I actually believed you for a second there…I thought “hey, they’re switching it up!”.
Oh absolutely - like the whole business with the unsliced pizza, later being explained how “they pass the savings on to you!”. It was definitely a nod to the fan discussion, because otherwise there’d be absolutely no reason to include that bit as it’s not of any importance to the plot. (though it was pretty hilarious when Jesse challenges Badger’s logic - “Savings? What savings?”)
For nostalgia’s sake, here’s the pizza scene. I forgot how good it was.
“You got some, like, scissors? I will cut this bitch up good!”
Then Badger starts trying to calculate the “man-hours” spent slicing pizza… priceless.
I’m going to take Marie’s offhand comment about never giving Holly back as foreshadowing of my prediction (last season) that Hank and Marie will end up raising Holly.
What can we read into Skyler saying “I’ll be whatever kind of partner you want”? Is she ready to sleep with him again, in exchange for keeping the kids out of the house?
Hmm. In the preview for next week, Skyler tells Marie that if she knew the things she’s done, she’d never speak to her again. I wonder if Marie will blab that to Hank, and Hank will start thinking about that, and the cars, and the watch, and start piecing things together. Or not.
BTW, for anyone who didn’t see the Inside Breaking Bad vignette for this week, Aaron Paul gives a mini-kinda-spoiler (not really much of one since it’s quite vague, but it’s a clue on the focus of the next episode):
(re: the kid getting shot) “Jesse… does not like that. Next episode, the shit hits the fan.”

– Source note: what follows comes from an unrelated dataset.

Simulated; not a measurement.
{"fragment": "cyclo[CH(SiI3)CHCHCHCH]", "formula": "SiC5H5I3", "face": "NiSi₂(111)", "about": "Part of a network of reactions for the thermal atomic layer deposition of NiSi2 on itself. The slab was cut from the crystal at rev-vdW-DF2's lattice (a = 5.437 Å), and is 10.9 Å thick, with its lowest 50% of atoms held and Si outermost. In rev-vdW-DF2 it had the lowest surface energy of 18 endings of 9 low-index faces that aren't polar, each in its smallest cell, at chemical potentials midway between those of the film's equilibria with its two neighbouring solids. In rev-vdW-DF2's tests of this slab with Cl, CO and an adatom, a finer k-mesh than the energies' moved an energy of adsorption by up to 0.02 eV (2.5%), a wider cell (where the site was the same) by 0.009 eV (1.1%), and more held layers by 0.01 eV (1.2%), where the percentages are of those energies' mean size.", "method": "Plane-wave PAW DFT. rev-vdW-DF2 made the structures and vibrations, from starts that learned potentials proposed, and r²SCAN+rVV10, optB88-vdW and RPBE are single points on those structures. optB88-vdW is close kin to rev-vdW-DF2, so their agreement shows little, and RPBE has no dispersion, so it binds large fragments too weakly. A star marks what is adsorbed. Each fragment is alone in its cell on a clean face, where a film that grows is crowded and rough. Energies are electronic, with no zero-point energy unless they say so. The slab is Ni36Si72, with its lowest 54 atoms held, in a cell of 1.15 nm² by 30 Å, with a dipole correction. Its k-mesh is 2×2 shifted for structures and 3×3 shifted for energies, which are extrapolated from a Gaussian smearing of 0.2 eV. Each energy had a search for lower electronic states. rev-vdW-DF2's also tested for a magnet, and the other methods have spin only where it found one. Free molecules and solids were relaxed in rev-vdW-DF2 too, in cells and meshes of their own, and each method has one cutoff for them and the slab. Atoms count as bonded within 1.22 times the sum of their covalent radii plus 0.1 Å, and hollows of different stacking aren't told apart.", "search": "The learned potential PET-MAD relaxed 112 starts, which were made by bringing the free molecule down onto the face, so a form that lies behind a barrier isn't among them. It then tried 96 changes to the lowest. Another learned potential relaxed 144 more starts. DFT relaxed 3 of the proposed structures.", "known_errors": ["Against 9 binding energies of H, O and small molecules on Ru, Rh and Ir, derived from measurements, the mean absolute error was 0.33 eV (29% of the mean size) in rev-vdW-DF2, 0.49 (43%) in r²SCAN+rVV10, 0.33 (29%) in optB88-vdW and 0.29 (25%) in RPBE. In rev-vdW-DF2, all of them were too strong. RPBE's error is mostly that of NH₃ and two alkanes, which it binds too weakly or not at all. In rev-vdW-DF2, 7 differences between them of over 0.2 eV (0.61 on average) were 25% off, and 100% had the right sign. So rev-vdW-DF2 missed our pass mark (0.2 eV and 25%, with differences under 50% off and 85% right in sign). Trends between faces are barely tested. No measured case had a halogen, a precursor or a large ligand, or was on Mo or a compound.", "A random 75 early fragments were searched again, about three times as hard and from another seed. In rev-vdW-DF2 that found a state over 0.1 eV lower (3% of a mean formation energy) in 6 of them, by at most 0.8 eV. The larger ones among them had had about 50 to 65 starts on PET-MAD, where later ones have 112."], "adsorption_energy_eV": {"reaction": "cyclo[CH(SiI3)CHCHCHCH](g) → cyclo[CH(SiI3)CHCHCHCH]*", "rev-vdW-DF2": -1.69, "r²SCAN+rVV10": -1.84, "optB88-vdW": -1.8, "RPBE": -0.12, "range": "1.72 eV, 126% of their mean size (0.15 eV without RPBE)", "signs": "agree"}, "formation_energy_eV": {"reaction": "3 HI(g) + SiH4(g) + 5 CH4(g) → cyclo[CH(SiI3)CHCHCHCH]* + 11 H2(g)", "rev-vdW-DF2": 2.12, "r²SCAN+rVV10": 2.65, "optB88-vdW": 1.91, "RPBE": 4.75, "range": "2.84 eV, 99% of their mean size (0.74 eV without RPBE)", "signs": "agree"}, "desorption": {"about": "Whole, by detailed balance with an ideal gas, assuming that every collision sticks with no barrier, on 15 sites a nm². It may react sooner. The adsorbate's atoms vibrate harmonically on a rigid slab, with imaginary modes and those under 50 cm⁻¹ raised to that, which understates the entropy of what is loosely bound.", "°C": [200, 300, 400], "rev-vdW-DF2_zero_point_change_on_adsorbing_eV": 0.02, "free_energy_of_adsorption_at_10_Pa_eV": {"rev-vdW-DF2": [-0.09, 0.24, 0.56], "r²SCAN+rVV10": [-0.24, 0.09, 0.41], "optB88-vdW": [-0.2, 0.12, 0.45]}, "log10_rate_constant_per_s": {"rev-vdW-DF2": [2.6, 5.6, 7.7], "r²SCAN+rVV10": [1.0, 4.3, 6.6], "optB88-vdW": [1.4, 4.6, 6.8], "range": [1.6, 1.3, 1.1]}, "unbound_at_this_structure_or_too_weakly_bound_for_a_rate_in": ["RPBE"]}, "in_rev-vdW-DF2": {"bonded": "C to 1 Si (×2)", "bonds_to_the_slab_Å": {"C7–Si(s)": [2.02], "C13–Si(s)": [2.02]}, "own_bonds_Å": {"I1–Si2": 2.47, "Si2–I3": 2.48, "Si2–I4": 2.45, "Si2–C5": 1.9, "C5–C7": 1.54, "C7–C9": 1.49, "C9–C11": 1.36, "C5–C13": 1.54, "C11–C13": 1.49}, "bader_charge_e": -1.0, "bader_charges_e": {"I1": -0.46, "Si2": 1.94, "I3": -0.46, "I4": -0.46, "C5": -0.65, "C7": -0.5, "C9": -0.04, "C11": -0.04, "C13": -0.5}, "work_function_eV": {"clean": 4.74, "with_it": 4.61}, "largest_move_of_a_slab_atom_Å": 0.18, "wavenumbers_cm-1": "10 16 17 42 45 47 78 80 120 128 171 229 248 299 325 389 395 496 617 705 742 758 773 883 898 906 970 1000 1023 1063 1086 1126 1128 1195 1238 1313 1528 2765 2944 2945 3087 3105", "poses_and_their_eV_above_it_on_the_structures_mesh": [["C to 1 Si (×2)", 0.0], ["C to 1 Si (×2)", 0.16]], "structure_Å": "I1 0.00 0.00 3.71; Si2 -0.22 -2.46 3.78; I3 2.04 -3.46 3.66; I4 -1.36 -3.16 5.84; C5 -1.13 -2.98 2.19; H6 -0.41 -2.56 1.45; C7 -1.31 -4.50 2.04; H8 -0.59 -5.12 2.61; C9 -2.74 -4.69 2.44; H10 -3.17 -5.67 2.66; C11 -3.41 -3.51 2.44; H12 -4.48 -3.40 2.66; C13 -2.54 -2.38 2.05; H14 -2.72 -1.44 2.61; Si(s) -0.98 -5.01 0.11; Si(s) -2.81 -1.85 0.11"}, "run_times": ["a search for a fragment's poses with the learned potential PET-MAD (122 atoms): 1,212 s on 16 vCPUs (AMD EPYC).", "relaxations with a learned potential, and not DFT (122 atoms): 28 s on one shared H100.", "rev-vdW-DF2 relaxation of a slab, 4 runs (108 to 122 atoms): 33 to 146 s each on 16 vCPUs (AMD EPYC).", "rev-vdW-DF2 single point on a slab, with a search for lower electronic states, 3 runs (108 to 122 atoms): 26 to 520 s each on 16 vCPUs (AMD EPYC).", "r²SCAN+rVV10 single point on a slab, with a search for lower electronic states, 2 runs (108 to 122 atoms): 154 to 181 s each on 16 vCPUs (AMD EPYC).", "optB88-vdW single point on a slab, with a search for lower electronic states, 2 runs (108 to 122 atoms): 47 to 63 s each on 16 vCPUs (AMD EPYC).", "RPBE single point on a slab, with a search for lower electronic states, 2 runs (108 to 122 atoms): 34 to 54 s each on 16 vCPUs (AMD EPYC).", "rev-vdW-DF2 force constants of an adsorbate by finite differences in the DFT code, 3 runs (122 atoms): 510 to 1,144 s each on 16 vCPUs (AMD EPYC, Intel Xeon)."]}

I can see Hank and Walt immediately switching calmly into “fixing the mess” mode while Jesse is out of his mind with anger.
If they kill Todd, how will they explain it to the rest of the Vamanos Pest crew?
Walt and Mike?
Walt and Hank getting together to deal with the dead body in the desert next to the tank of stolen methylamine would really change the course of the show. It might make Skyler and Marie closer though.
On the podcast from last week, Anna Gunn compared Skyler to Carmela Soprano. The problem I see with that is that Carmela had a network of mob wives for support (same went for Karen Hill). Skyler has no one to talk to. For some reason the Skyler/Marie joke reminded me of that.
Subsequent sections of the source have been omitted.